To get to win-win, one needs both courage and consideration. You need courage enough to articulate and fight for your own win. You need consideration enough to listen and fight for the other's win. 

If you have only courage but no consideration, you'll likely become either a win-lose person who must beat the other while getting your own win or simply a win person who doesn't care at all whether the other person gets a win or a loss as long as you get your win.

If you have only consideration but no courage, you'll likely become a lose-win person who takes on the role of martyr, simply swallowing your own needs and dreams and deferring to the needs and dreams of others.

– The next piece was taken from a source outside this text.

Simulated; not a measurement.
{"formula": "Na(NH3)2NH2", "space_group": "C222_1", "property": "orbital make-up of the electronic states", "method": {"name": "r²SCAN+rVV10, with Löwdin's projections of the states", "program": "our DFT code", "known_error": "In our tests on 61 crystals, our DFT code and VASP agreed within 0.05 eV on a centre and 1 point on a share nine times in ten, but another choice of orbitals often changes a share by 10 to 60% of itself, and typically moves a centre by 0.1 eV, or by 0.3 for an early metal's d and 0.7 for a metal's p."}, "notes": ["Our DFT code projects the states on free atoms' orbitals, made orthogonal by Löwdin's method, and our own script averages over energy, so counts and shares are approximate.", "A shell's centre is the mean energy of the middle 80% of its filled states, over all its element's atoms, and its marks are the means around their 10% and 90% points. Its count includes its share of the bonds, so a formally empty shell has one too.", "What a shell has below the lowest energy that is counted, as in the 2s bands of N, O and F, is left out, so its count can be short.", "Energies are from the valence-band top, and states are counted down to −12 eV. A shell may have gaps between its marks, so its centre is a mean and needn't be a level. Weight in a distant band can pull a mark far out, and the centre too.", "The shares of the highest filled and the lowest empty state are means over any states that are degenerate with them. Those within 0.3 eV can differ, since a flatter band nearby can outweigh that state.", "The remaining notes are on the crystal's structure and ground state.", "The gap in r²SCAN+rVV10 is typically 20 to 30% too narrow, by our tests."], "caution": "Some of these results are doubtful; see the notes after them.", "values": {"filled_shells": {"N 2p": {"electrons_per_atom": 4.4, "centre_eV": -4.33, "lower_mark_eV": -7.4, "upper_mark_eV": -0.6}, "H 1s": {"electrons_per_atom": 0.5, "centre_eV": -6.71, "lower_mark_eV": -7.5, "upper_mark_eV": -4.4}}, "shares_within_0.3_eV_of_the_valence_band_top_percent": {"N 2p": 94, "H 1s": 3, "the rest": 3}, "shares_within_0.3_eV_of_the_conduction_band_bottom_percent": {"H 1s": 30, "N 2p": 6, "the rest": 64}, "shares_of_the_highest_filled_state_percent": {"N 2p": 96, "H 1s": 1, "the rest": 2}, "shares_of_the_lowest_empty_state_percent": {"H 1s": 29, "N 2p": 3, "the rest": 68}}, "structure": {"cell": {"a": 6.42, "b": 10.001, "c": 5.831}, "sites": [["Na", "4b", 0, 0.0694, 0.25], ["N", "4a", 0.718, 0, 0], ["N", "8c", 0.2276, 0.1716, 0.9559], ["H", "8c", 0.1229, 0.3506, 0.5012], ["H", "8c", 0.1177, 0.4924, 0.8646], ["H", "8c", 0.2213, 0.1475, 0.7856], ["H", "8c", 0.2176, 0.2741, 0.9652]], "relaxed_in": "r²SCAN+rVV10", "starting_structure": "a guess, made by putting other elements into another crystal's structure, and relaxing or resizing it with learned potentials"}, "ground_state": {"method": "r²SCAN+rVV10", "program": "our DFT code", "energy_above_hull_meV_per_atom": 1, "magnetic_order": "none"}, "notes_on_the_results": {"notes": ["The rest of the states lies in shells that aren't named, such as most elements' outer s, or in no orbital, as between the atoms. At the conduction-band bottom it is so large that the named shells are a poor description. Most metals' empty p shells aren't projected on, so their neighbours' counts and shares take in part of that weight."]}, "run_times": {"this_property": ["Our DFT code, r²SCAN+rVV10 single point with density of states (24 atoms, 5×5×5 k-mesh, 10×10×10 k-mesh for the density of states): 24 s on 16 vCPUs (Intel Xeon)."]}}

I think one obstacle to win-win is that it isn't natural to both be willing for combat for our own win and willing for empathy to understand the other's win. We tend to toggle into either courage or consideration rather than try to encompass both.

Trump introduces a new variable in this model that I hadn't really considered before: the role of comparison or status. It takes him to a new and odd place.

Trump's trade wars seem to have played a factor in the fact that Germany and China's economies are now stuttering. Automobile production has fallen dramatically in Germany. China's growth has slowed. In response to these sorts of issues, bond markets suggest there is a higher probability of a global recession. None of this seems to deter Trump from his trade war.

Part of Trump's bulldoggery of course is related to the fact that Trump has never once admitted to a mistake of any kind. I suspect, though, that it actually points to something else that is so defining of Trump: his quest for status above all else. In the wake of the 9-11 tragedy he called in to announce that with the collapse of the World Trade Center, his building was now New York's tallest. There was a tragedy but it gave him more status and that was what he wanted to talk about. Trump cares less about living in time of antibiotics and internet than being the top dog and if he had to choose between being Attila to the Huns or middle-class guy in a wildly affluent future, he'd choose to be Attila. What matters most is to be at the top.

China's economy has grown more rapidly than ours for the last 20+ years. This makes perfect sense given their relative stage of economic development. (It takes the average Chinese all week to make as much as the average American makes by the end of the day Monday.) This contrast outrages Trump who wants to be better.

I get the very real sense that given the choice between winning less than China wins (for instance, our economy grows 3% and theirs grows 6%) or losing less than China loses (our economy contracts only 1% while China's economy contracts 3%), he would choose losing less. It doesn't matter nearly as much that we're winning as it does that our position is better than our rivals.

Trump's little graph is not about win-win or win-lose quadrants. It is simply this: we're doing better or worse than the other guy. Better can include a loss in real terms as long as our loss is not as bad as the other guy's loss.

The probability that the US economy tips into recession goes up every time Trump's Twitter Tourettes drives him to spew out trade war nonsense. Remarkably, the probability of recession still seems considerably less than 50%; recession within the year is unlikely. In any case, our economy will likely be doing worse in 2020 than it was in 2016 but China and Germany's economies will likely be doing even worse even than ours. The global economy doesn't matter to him. Our relative position does. I'm not even sure what to call Trump's mindset. (Who cares about winning as long as we're doing better than than the other guy?)

Trump's 2020 campaign slogan could simply be, "You should see the other guy."